How Long Does It Take To Get A Green Card After Marriage?

The Timeline Required To Get A Marriage-based Green Card

There are thousands of couples getting married every year. Among those that do are foreign spouses that marry American citizens and need to start their journey towards U.S. citizenship. The foreign spouse becomes eligible for a marriage-based green card.

There’s no specific timeline available. Every situation and every marriage is unique. Different factors influence the timeline, including:

  • the evidence submitted
  • whether you’re married to a green card holder or a U.S. citizen
  • where you currently live
  • the current location of the American spouse

The entire wait time for a marriage-based green card lasts between 9-36 months.

The USCIS (United States Citizenship and Immigration Services) offered four types of green cards, and the marriage-based green card is one of them.

The American spouse starts the process by submitting a petition for the foreign spouse. A petition for an immigrant visa is presented first, followed by one for a green card.
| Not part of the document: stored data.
First-principles data

According to HISS, TiCu2Al (Fm-3m) (+1% biaxial strain in the (110) plane) has a lowest optical-branch frequency at the BZ center (negative for an imaginary mode) of 141.5 cm-1.
According to HSEsol, YTaAs (I4/mmm) has a lowest optical-branch frequency at the BZ center (negative for an imaginary mode) of 125.0 cm-1.
According to PET-OMAD-S (machine-learned potential), InAgSe2 (R-3m) (-1.5% uniaxial strain parallel to [1-100]) has a lowest optical-branch frequency at the BZ center (negative for an imaginary mode) of 63.35 cm-1.
At the MACE-MPA-0 (machine-learned potential) level, Cu9Au2Ga (P-3m1) shows a lowest optical-branch frequency at the BZ center (negative for an imaginary mode) of 62.86 cm-1.
At the PBEsol level, SrCd2P2 (P-3m1) (on the lattice of CaCd2P2) shows a lowest optical-branch frequency at the BZ center (negative for an imaginary mode) of 79.50 cm-1.
According to r2SCAN+D3(BJ), Sb2SSeTe (P2_1/m) ((010) biaxial strain, ε = +3%) has a lowest optical-branch frequency at the BZ center (negative for an imaginary mode) of 31.36 cm-1.
According to r2SCAN, Na3LiH4Te4 (P1) (remark: doubtful) has a lowest optical-branch frequency at the BZ center (negative for an imaginary mode) of 29.17 cm-1, an average high-frequency dielectric constant of 3.211 and a directionally averaged long-wavelength refractive index of 1.792.
At the LDA level, PtZrSi2 (R-3m) shows a lowest optical-branch frequency at the BZ center (negative for an imaginary mode) of 135.0 cm-1.
At the r2SCAN level, ordered Sr0.25Ca0.75S (P4/mmm) (-0.75% uniaxial strain parallel to [110]) shows a lowest optical-branch frequency at the BZ center (negative for an imaginary mode) of 75.31 cm-1, an average high-frequency dielectric constant of 4.513 and a directionally averaged long-wavelength refractive index of 2.124.
At the r2SCAN level, Y3AsBi2 (P-3m1) shows a lowest optical-branch frequency at the BZ center (negative for an imaginary mode) of 71.28 cm-1.
According to PBEsol, Li2MgZnN2 (R3m) (+3% shear strain between [11-20] and [1-100]) has a lowest optical-branch frequency at the BZ center (negative for an imaginary mode) of 195.4 cm-1, an average high-frequency dielectric constant of 5.948 and a directionally averaged long-wavelength refractive index of 2.439.
According to r2SCAN, CuNiSr2Sb2 (P-6m2) has a lowest optical-branch frequency at the BZ center (negative for an imaginary mode) of 62.58 cm-1.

Computed values

We ran r²SCAN on a complex of a vacancy on the oxygen sublattice and niobium incorporated on the hafnium sublattice (VO–NbHf) in monoclinic HfO2 (on O bonded to 3 Hf at 2.08 Å on average, magnetization 0 μB per cell at charge +3 and 1 μB per cell at charge +2) (remark: the pair isn't bound at some charges; the host also self-traps holes; such energies were too low in their lab check) and found that its vertical transition energy for radiative hole capture, initial charge state +2 is 1.24 eV and its vertical absorption energy for exciting a valence band electron to the defect at charge +3 is 3.34 eV.
We ran HISS on iron incorporated on the silicon sublattice (FeSi) in β-Si3N4 (spin magnetic moments of 5 and 4 μB in charge states -1 and -2, respectively) (remark: such values missed their lab check) and found that its Eem for electron capture at q = -1 (vertical, if radiative) is 2.05 eV, its E_abs for electron photoemission to the conduction band from q = -2 (vertical) is 3.38 eV, its vertical transition energy for radiative hole capture, initial charge state -2 is 3.24 eV and its vertical absorption energy for exciting a valence band electron to the defect at charge -1 is 4.57 eV.
When ruthenium incorporated on the aluminum sublattice (RuAl) in Al1 N1 (spin magnetic moments of 1 and 0 μB in charge states +2 and +1, respectively) is calculated with DD-r2SCAN (remark: such values missed their lab check), the Eem for electron capture at q = +2 (vertical, if radiative) is 4.71 eV, the E_abs for electron photoemission to the conduction band from q = +1 (vertical) is 5.99 eV, the vertical transition energy for radiative hole capture, initial charge state +1 is 0.66 eV and the vertical absorption energy for exciting a valence band electron to the defect at charge +2 is 1.94 eV.
We ran DD-r2SCAN on a nitrogen-vacancy complex (VSi–NSi) in Si (spin magnetic moments of 0 and 1 μB in charge states +1 and 0, respectively) (remark: such values missed their lab check) and found that its Eem for electron capture at q = +1 (vertical, if radiative) is 0.74 eV, its E_abs for electron photoemission to the conduction band from q = 0 (vertical) is 1.12 eV and its vertical absorption energy for exciting a valence band electron to the defect at charge +1 is 0.41 eV.
When Li on Zn's site next to a vacancy of In in InGaZnO4 (P2/m) (with its cations ordered, on the In site with 6 O neighbours at a mean 2.19 Å, net spin 3 μB at charge +1 and 2 μB at charge 0) is calculated with DD-r2SCAN (remark: the same atoms are lower as another defect; such values missed their lab check), the Eem for electron capture at q = +1 (vertical, if radiative) is 1.62 eV and the vertical absorption energy for exciting a valence band electron to the defect at charge +1 is 2.46 eV.
When rhenium incorporated on the zirconium sublattice (ReZr) in monoclinic ZrO2 (spin magnetic moments of 1 and 2 μB in charge states +2 and +1, respectively) is calculated with HISS (remark: such values missed their lab check), the Eem for electron capture at q = +2 (vertical, if radiative) is 2.76 eV and the E_abs for electron photoemission to the conduction band from q = +1 (vertical) is 4.92 eV.
When an interstitial nickel atom (Ni_i) in Ga1 N1 (spin magnetic moments of 1 and 0 μB in charge states +1 and 0, respectively) is calculated with r²SCAN (remark: such energies were too low in their lab check), the Eem for electron capture at q = +1 (vertical, if radiative) is 0.23 eV, the E_abs for electron photoemission to the conduction band from q = 0 (vertical) is 1.58 eV, the vertical transition energy for radiative hole capture, initial charge state 0 is 0.78 eV and the vertical absorption energy for exciting a valence band electron to the defect at charge +1 is 2.13 eV.
We ran r²SCAN on silver incorporated on the silicon sublattice (AgSi) in 4H-SiC (Si_h site, net magnetic moment 1 μB at q = -2 and 0 μB at q = -3, not the lowest-energy form but a metastable one at q = -3) (remark: such energies were too low in their lab check) and found that its Eem for electron capture at q = -2 (vertical, if radiative) is 0.14 eV, its E_abs for electron photoemission to the conduction band from q = -3 (vertical) is 0.61 eV, its vertical transition energy for radiative hole capture, initial charge state -3 is 1.99 eV and its vertical absorption energy for exciting a valence band electron to the defect at charge -2 is 2.47 eV.
We ran HSE06 on Ru on C's site in C (Fd-3m) (net spin 0 μB at charge 0 and 1 μB at charge -1) (remark: such energies were too low in their lab check) and found that its Eem for electron capture at q = 0 (vertical, if radiative) is 0.11 eV, its E_abs for electron photoemission to the conduction band from q = -1 (vertical) is 0.74 eV, its vertical transition energy for radiative hole capture, initial charge state -1 is 4.56 eV and its vertical absorption energy for exciting a valence band electron to the defect at charge 0 is 5.18 eV.
We ran HSE06 on a complex of a vacancy on the silicon sublattice and gallium incorporated on the silicon sublattice (VSi–GaSi) in zinc-blende SiGe (atomically ordered alloy, net magnetization 1 μB/cell (q = 0), 0 μB/cell (q = -1)) (remark: the same atoms are lower as another defect; the spin is unsure; may be a broken-symmetry spin state; such energies were too low in their lab check) and found that its Eem for electron capture at q = 0 (vertical, if radiative) is 0.68 eV, its E_abs for electron photoemission to the conduction band from q = -1 (vertical) is 0.88 eV, its vertical transition energy for radiative hole capture, initial charge state -1 is 0.21 eV and its vertical absorption energy for exciting a valence band electron to the defect at charge 0 is 0.41 eV.
We ran DD-r2SCAN on phosphorus incorporated on the oxygen sublattice (PO) in α-quartz SiO2 (net magnetization 1 μB (q = +4), 0 μB (q = +3), metastable geometry for q = +3) (remark: it has rearranged away from the named sites; one charge is never the lowest (negative U); a lower electronic state was found; an unsure charge correction; such values missed their lab check) and found that its Eem for electron capture at q = +4 (vertical, if radiative) is 4.34 eV, its E_abs for electron photoemission to the conduction band from q = +3 (vertical) is 6.79 eV, its vertical transition energy for radiative hole capture, initial charge state +3 is 3.79 eV and its vertical absorption energy for exciting a valence band electron to the defect at charge +4 is 6.24 eV.
We ran r²SCAN on N on Ge's site next to Si on Ge's site in diamond-cubic Ge (Fd-3m) (net spin 1 μB at charge 0 and 0 μB at charge -1) (remark: such energies were too low in their lab check) and found that its Eem for electron capture at q = 0 (vertical, if radiative) is 0.09 eV and its vertical absorption energy for exciting a valence band electron to the defect at charge 0 is 0.36 eV.
We ran HISS on an interstitial gold atom (Au_i) in sapphire (Al2O3) (spin magnetic moments of 1 and 0 μB in charge states +2 and +1, respectively) (remark: the same atoms are lower as another defect; it has rearranged away from the named sites; such values missed their lab check) and found that its Eem for electron capture at q = +2 (vertical, if radiative) is 4.12 eV, its E_abs for electron photoemission to the conduction band from q = +1 (vertical) is 7.35 eV, its vertical transition energy for radiative hole capture, initial charge state +1 is 2.10 eV and its vertical absorption energy for exciting a valence band electron to the defect at charge +2 is 5.32 eV.
We ran DD-r2SCAN on a vacancy on the oxygen sublattice (VO) in cubic Y2O3 (spin magnetic moments of 1 and 0 μB in charge states +1 and 0, respectively) (remark: the host also self-traps holes; such values missed their lab check) and found that its vertical transition energy for radiative hole capture, initial charge state 0 is 4.15 eV and its vertical absorption energy for exciting a valence band electron to the defect at charge +1 is 5.74 eV.
When arsenic incorporated on the oxygen sublattice (AsO) in β-Ga2O3 (C2/m, monoclinic) (at the O site with 3 Ga neighbors (average distance 1.91 Å), spin moment 1 μB in the +2 charge state and 0 μB in the +1 charge state, with the +1 charge state in a metastable structure) is calculated with HISS (remark: one charge is never the lowest (negative U); such values missed their lab check), the Eem for electron capture at q = +2 (vertical, if radiative) is 1.38 eV and the E_abs for electron photoemission to the conduction band from q = +1 (vertical) is 3.81 eV.
When vanadium incorporated on the indium sublattice in bixbyite In2O3 (on In bonded to 6 O at 2.19 Å on average, magnetization 1 μB per cell at charge +1 and 2 μB per cell at charge 0) is calculated with r²SCAN (remark: one charge would lose its carrier to a band; the host also self-traps holes; such energies were too low in their lab check), the vertical transition energy for radiative hole capture, initial charge state 0 is 1.04 eV.
When a vacancy on the lanthanum sublattice (VLa) in hexagonal La2O3 (P-3m1, trigonal) (spin magnetic moments of 1 and 0 μB in charge states -2 and -3, respectively) is calculated with HSE06 (remark: one charge is never the lowest (negative U); such energies were too low in their lab check), the Eem for electron capture at q = -2 (vertical, if radiative) is 2.80 eV.
We ran HISS on Cu on Hf's site in HfZrO4 (Pc) (net spin 1 μB at charge -2 and 0 μB at charge -3) (remark: the host also self-traps holes; such values missed their lab check) and found that its vertical transition energy for radiative hole capture, initial charge state -3 is 3.38 eV and its vertical absorption energy for exciting a valence band electron to the defect at charge -2 is 5.76 eV.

Before the visa and green card are issued, an in-depth verification process is done by the USCIS. How quickly the visa is processed depends on how quickly the agency verifies the documentation.

One of the best things about the marriage-based green card is that there’s no limit to how many visas are issued per year, which means not having to wait for a quota. Nonetheless, you’ll still have to wait at least ten months for the entire process to be completed.

Marriage-based Green Card for Those Married to A U.S. Citizen

If you’re a foreigner and get married to a U.S. citizen by birth or via neutralization, then the visa process might take 10-17 months. It takes a much shorter time if they’re living in the United States.

Marriage-based Green Card for Those Married to A U.S. Green Card Holder

For someone married to a U.S. green card holder, it takes much longer. If your spouse has a permanent residence in the United States as a green card holder, the approximate wait time is 29-38 months. If they don’t live in the U.S. due to personal or professional reasons, the approximate time frame is 23-32 months.

Marriage-based Green Card Process

This section explains how the process is from beginning to end to understand better what happens within the said timelines. A green card can be applied for in two scenarios, either through consular processing or via a concurrent filing with the USCIS.

1. Consular processing

If you’re a United States citizen married to a foreigner who lives abroad, you must undergo consular processing. The following are the steps one should expect.

  • Petition for Alien Relative (File Form I-130)

The first required step is filing a petition with the USCIS to bring in an alien to America. Your spouse will be categorized as an “immediate relative.”

Form I-130 establishes the validity of a marriage to avoid fraudulent marriages. A citizen or the green card holder can sign the form as the sponsor, and the foreign spouse is termed the beneficiary. It takes approximately 7-10 months for the USCIS to confirm all the details in the documents.

  • Green Card Application

Officials at the National Visa Center get the form once the USCIS approves it, and they gather relevant documents to issue the green card. The process can take a minimum of 3-5 months. Afterward, the necessary paperwork is then forwarded to the relevant consulate or embassy.

  • Interview and Approval

The foreign spouse visits the relevant consulate to attend a green card interview. Some things need to be done before attending the interview, and they shall be specified. The approval takes 1-2 months, and the foreign spouse can come into the U.S.

2. Concurrent filing with the USCIS

The process is much easier if the nonimmigrant spouse lives in the U.S. on a K-1 visa. There’s no need to seek immigrant entry to the country, and only the legitimacy of the marriage needs to be established.

It involves two steps. The first is to file Form I-485, an application to register permanent residence or adjust status, and it only takes one month. The second one is the interview and approval, which takes approximately 10-13 months to issue the green card.

Conclusion

Getting a green card is not a quick process. At first, the entire process may seem intimidating, but everything will go smoothly with proper planning and a little patience. However, it is essential to gain as much information as possible before getting started, using reliable online resources, or talking to an immigration attorney.